A: I spent the weekend in Baltimore, Maryland.
E: And I went to Charleston, South Carolina.
A: Baltimore is an eclectic knit of smokestacks, cobblestone streets and the inner harbor marked by ships. Mountains of salt – meant for melting the ice on the roads – peak at the mouth of the city, where a purple glow from the Ravens’ stadium illuminates the skyscrapers. A four-story Barnes and Noble made my heart drop.
E: Charleston is like a five year old’s birthday party dream: there are rainbows like Rainbow Row, horses drawing carriages, amazing food and plenty of playgrounds and fountains to play in. The historic downtown will make your jaw drop and your wallet hide for cover as you gaze upon gorgeous, expensive houses that overlook the battery. It only seemed fair that since my southern pal Addie was traipsing to the North, I would take my Yankee self and conquer the pride of South Carolina.
A: I couldn’t help but think of Elaine’s adventure while I took part in a Pub and Paint, where a woman gave us beer while teaching us how to paint a crab (apparently crabs are a big deal in Maryland). My crab was enormous, stretching over the entire canvas until it looked like a creature that would fight Godzilla – and win.
E: I also indulged in some crab mania, ordering a giant bowl of she-crab soup at a lovely restaurant downtown. I couldn’t help but gaze out the window across the ocean, wondering what Addie was up to. I assumed she was falling down a flight of stairs somewhere. What a shame I wasn’t the one pushing her down. I also got to play with a puppy while I was in Charleston. Her name is Lyna and she is by far superior to any Godzilla crab in existence and much friendlier than a certain co-editor I know.
A: My friendliness is directly proportional to how much coffee I’ve had on any given day. In Baltimore, I happened to have a chocolate espresso, which is more caffeine than I’m legally allowed to ingest. Rest assured I was bouncing around the picturesque harbor with the strange urge to dive into the water.
E: I was envious of the old men I saw walking around Charleston’s streets in their seersucker suits. Why didn’t I own a seersucker pantsuit? What was I doing with my life? I was inspired to design an entire line for the Old Gold and Black, which I’m sure all our staff members will love.
A: I didn’t see any old men, but a man dressed as the Cat in the Hat pet my jacket and called me ‘Fuzzy.’ After that scarring experience, I explored a visual art museum at the height of my coffee-high. Convex mirrors highlighted the crazed look in my eyes, and giant animatronic poodles threatened to haunt my nightmares. I touched the spine of a stegosaurus built out of beer cans and old McDonald’s toys. An aluminum tree stuffed with pillows devoured children as they vanished inside for what seemed like hours.
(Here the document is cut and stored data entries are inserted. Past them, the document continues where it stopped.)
Simulation summary

CaMgGa (P-62m) was studied in DFT-r2SCAN, where its electrical resistivity at 300 K equals 27.0 μΩ·cm. monoclinic CsGa3S5 (No. 14) (temperature: 300 K) was studied in r²SCAN+rVV10, where its median phonon group velocity (heat-carrying modes, minimum-κ direction) equals 1.2 km/s and its median relaxation time τ of the heat carriers in the most thermally resistive direction equals 23 ps. Within HSE06+SOC, hole transport in cubic AsB is found to have a Seebeck coefficient (1e+18 cm⁻³ doping, 600 K) of 540 μV K⁻¹, a Seebeck coefficient (1e+19 cm⁻³ doping, 600 K) of 345 μV K⁻¹, a Seebeck coefficient (1e+20 cm⁻³ doping, 600 K) of 172 μV K⁻¹ and a Seebeck coefficient (1e+21 cm⁻³ doping, 600 K) of 62 μV K⁻¹. AlCCr2 MAX phase (No. 194) was studied in DFT-r2SCAN, where its wavenumber shift per unit pressure of the highest-lying mode equals 3.8 cm-1/GPa, its Grüneisen parameter of the highest-frequency mode equals 0.94, its lowest Grüneisen parameter among modes from 50 cm-1 upward equals 0.94 and its bulk modulus equals 164 GPa. Experimentally, it has a bulk modulus of 166 GPa (anvil cell compression).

- calcium copper oxide CaCuO2 (space group P4/mmm): WC bulk elastic modulus 136 GPa; vs experimental value: bulk modulus = 96 GPa
- intermetallic Ce4AuPdCu2 (space group Pmmm), at 1 GPa: PBE cell length a 4.138 Å, lattice parameter b 6.401 Å, unit-cell parameter c 6.409 Å, density 9.692 g/cc, mean NN distance 2.964 Å, shortest Pd–X distance (X in the first shell) 3.108 Å
- Sc4S3Se3, sheet: PBEsol electron affinity (EA) 5.04 eV
- intermetallic CuZr (space group Cm): PBE enthalpy of formation -0.15 eV atom⁻¹
- CuGaSeTe (space group I212121): revPBE atomic volume 26.6 A^3/atom
- ordered NaCl0.5I0.5 (space group R-3m): PBE density 3.007 g/cc, mean NN distance 3.007 Å, cell length a 4.329 Å, unit-cell parameter c 21.27 Å, mean Na-site bond distance (CN = 6) 3.069 Å
- tin platinum telluride SnPtTe4 (space group P2/m): PBE average DOS within approximately ±0.2 eV of the Fermi level 0.370 states/eV per atom
- SiC (space group P63/mmc): LDA average DOS within approximately ±0.2 eV of the Fermi level 0.121 states/eV per atom, energy per atom referenced to the R3m structure 737.2 meV/atom
- CuAu-ordered AgInSe2 (space group P-4m2): B3PW91 calculated lowest direct bandgap 0.729 eV; vs experimental value: AgInSe2 (chalcopyrite, I-42d): band gap = 1.24 eV (direct)
- Mg2GeSnO6 (space group Cc), +0.5% isotropic strain within the (100) plane: r2SCAN hole eff. mass (directional harmonic avg.) 4.750 mₑ, ΔE vs. the undeformed cell 0.174 meV/atom, mean in-plane normal stress in the tension-positive convention 0.746 GPa
- D022 Ni3V, at 8 GPa: PBE relative volume change -3.405 %
- Se (space group C2/m): r2SCAN atomic volume 22.9 A^3/atom; vs experimental value: Se (P21/c): volume = 30.13 Å³/atom (diffraction)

E: I experienced a lot of art while I was in Charleston as well. I think the piece that stood out the most to me was the huge Abraham Lincoln head someone had created that was so life-like, my history-major-heart skipped a beat. I couldn’t tell if it was a dream come true or a nightmare come to life. My fellow traveler Maggie Sessoms was “frightened and disconcerted,” as were all our friends when we sent out a charming Snapchat of Lincoln and us. I wondered if Addie and I could recreate a similar larger-than-life bust of ourselves for Wofford to have for forever.
Moral of the Story
A: Avoid art museums when in the midst of a caffeine induced adrenaline rush. There are some things you can’t unsee.
E: It’s pronounced “Chaaaaaaaahlstun.”